Write each entry out once more, please, precisely as shown.

** Opening Data records block **

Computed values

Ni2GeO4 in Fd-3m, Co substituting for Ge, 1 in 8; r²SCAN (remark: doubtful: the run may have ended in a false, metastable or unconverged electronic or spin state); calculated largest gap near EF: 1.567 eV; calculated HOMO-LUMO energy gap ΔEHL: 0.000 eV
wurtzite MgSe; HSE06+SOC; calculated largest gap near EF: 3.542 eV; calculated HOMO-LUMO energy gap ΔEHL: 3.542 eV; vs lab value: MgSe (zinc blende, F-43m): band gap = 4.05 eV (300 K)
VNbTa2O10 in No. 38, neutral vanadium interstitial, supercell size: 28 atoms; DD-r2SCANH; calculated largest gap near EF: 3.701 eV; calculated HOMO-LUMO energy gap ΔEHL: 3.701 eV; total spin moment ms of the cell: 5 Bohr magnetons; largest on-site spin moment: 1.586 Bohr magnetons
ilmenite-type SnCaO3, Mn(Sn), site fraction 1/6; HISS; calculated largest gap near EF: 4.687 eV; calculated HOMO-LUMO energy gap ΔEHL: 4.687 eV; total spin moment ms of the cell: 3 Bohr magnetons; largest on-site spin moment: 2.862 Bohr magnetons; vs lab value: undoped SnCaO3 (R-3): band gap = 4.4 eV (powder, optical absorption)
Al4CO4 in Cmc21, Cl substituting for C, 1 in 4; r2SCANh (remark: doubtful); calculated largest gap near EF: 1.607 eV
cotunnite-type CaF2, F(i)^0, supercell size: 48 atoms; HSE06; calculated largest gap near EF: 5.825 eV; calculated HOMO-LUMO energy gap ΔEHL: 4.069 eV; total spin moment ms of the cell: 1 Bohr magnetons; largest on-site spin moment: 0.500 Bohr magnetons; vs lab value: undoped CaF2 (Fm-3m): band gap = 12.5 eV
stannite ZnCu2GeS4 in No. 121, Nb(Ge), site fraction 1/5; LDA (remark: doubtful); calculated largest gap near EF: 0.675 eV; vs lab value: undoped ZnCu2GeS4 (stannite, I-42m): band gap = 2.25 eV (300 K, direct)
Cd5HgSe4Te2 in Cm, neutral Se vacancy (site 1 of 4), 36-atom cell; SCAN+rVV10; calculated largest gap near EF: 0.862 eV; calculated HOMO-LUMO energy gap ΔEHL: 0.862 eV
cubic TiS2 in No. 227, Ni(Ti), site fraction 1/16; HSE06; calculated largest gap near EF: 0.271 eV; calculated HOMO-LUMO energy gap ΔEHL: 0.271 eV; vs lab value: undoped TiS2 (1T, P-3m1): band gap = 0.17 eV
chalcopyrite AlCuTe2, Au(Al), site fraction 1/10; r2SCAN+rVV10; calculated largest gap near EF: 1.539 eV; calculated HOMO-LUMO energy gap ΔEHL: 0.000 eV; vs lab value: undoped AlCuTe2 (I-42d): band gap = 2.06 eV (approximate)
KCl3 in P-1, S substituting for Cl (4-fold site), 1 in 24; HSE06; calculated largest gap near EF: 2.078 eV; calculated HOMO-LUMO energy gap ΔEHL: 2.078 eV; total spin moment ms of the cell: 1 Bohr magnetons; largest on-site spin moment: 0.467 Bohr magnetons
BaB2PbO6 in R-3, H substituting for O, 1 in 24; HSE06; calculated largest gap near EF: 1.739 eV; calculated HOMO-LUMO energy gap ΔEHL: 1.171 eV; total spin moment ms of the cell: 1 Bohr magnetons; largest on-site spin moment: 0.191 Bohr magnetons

** Closing Data records block **

## [Output of the exercise]
Computed values

Ni2GeO4 in Fd-3m, Co substituting for Ge, 1 in 8; r²SCAN (remark: doubtful: the run may have ended in a false, metastable or unconverged electronic or spin state); calculated largest gap near EF: 1.567 eV; calculated HOMO-LUMO energy gap ΔEHL: 0.000 eV
wurtzite MgSe; HSE06+SOC; calculated largest gap near EF: 3.542 eV; calculated HOMO-LUMO energy gap ΔEHL: 3.542 eV; vs lab value: MgSe (zinc blende, F-43m): band gap = 4.05 eV (300 K)
VNbTa2O10 in No. 38, neutral vanadium interstitial, supercell size: 28 atoms; DD-r2SCANH; calculated largest gap near EF: 3.701 eV; calculated HOMO-LUMO energy gap ΔEHL: 3.701 eV; total spin moment ms of the cell: 5 Bohr magnetons; largest on-site spin moment: 1.586 Bohr magnetons
ilmenite-type SnCaO3, Mn(Sn), site fraction 1/6; HISS; calculated largest gap near EF: 4.687 eV; calculated HOMO-LUMO energy gap ΔEHL: 4.687 eV; total spin moment ms of the cell: 3 Bohr magnetons; largest on-site spin moment: 2.862 Bohr magnetons; vs lab value: undoped SnCaO3 (R-3): band gap = 4.4 eV (powder, optical absorption)
Al4CO4 in Cmc21, Cl substituting for C, 1 in 4; r2SCANh (remark: doubtful); calculated largest gap near EF: 1.607 eV
cotunnite-type CaF2, F(i)^0, supercell size: 48 atoms; HSE06; calculated largest gap near EF: 5.825 eV; calculated HOMO-LUMO energy gap ΔEHL: 4.069 eV; total spin moment ms of the cell: 1 Bohr magnetons; largest on-site spin moment: 0.500 Bohr magnetons; vs lab value: undoped CaF2 (Fm-3m): band gap = 12.5 eV
stannite ZnCu2GeS4 in No. 121, Nb(Ge), site fraction 1/5; LDA (remark: doubtful); calculated largest gap near EF: 0.675 eV; vs lab value: undoped ZnCu2GeS4 (stannite, I-42m): band gap = 2.25 eV (300 K, direct)
Cd5HgSe4Te2 in Cm, neutral Se vacancy (site 1 of 4), 36-atom cell; SCAN+rVV10; calculated largest gap near EF: 0.862 eV; calculated HOMO-LUMO energy gap ΔEHL: 0.862 eV
cubic TiS2 in No. 227, Ni(Ti), site fraction 1/16; HSE06; calculated largest gap near EF: 0.271 eV; calculated HOMO-LUMO energy gap ΔEHL: 0.271 eV; vs lab value: undoped TiS2 (1T, P-3m1): band gap = 0.17 eV
chalcopyrite AlCuTe2, Au(Al), site fraction 1/10; r2SCAN+rVV10; calculated largest gap near EF: 1.539 eV; calculated HOMO-LUMO energy gap ΔEHL: 0.000 eV; vs lab value: undoped AlCuTe2 (I-42d): band gap = 2.06 eV (approximate)
KCl3 in P-1, S substituting for Cl (4-fold site), 1 in 24; HSE06; calculated largest gap near EF: 2.078 eV; calculated HOMO-LUMO energy gap ΔEHL: 2.078 eV; total spin moment ms of the cell: 1 Bohr magnetons; largest on-site spin moment: 0.467 Bohr magnetons
BaB2PbO6 in R-3, H substituting for O, 1 in 24; HSE06; calculated largest gap near EF: 1.739 eV; calculated HOMO-LUMO energy gap ΔEHL: 1.171 eV; total spin moment ms of the cell: 1 Bohr magnetons; largest on-site spin moment: 0.191 Bohr magnetons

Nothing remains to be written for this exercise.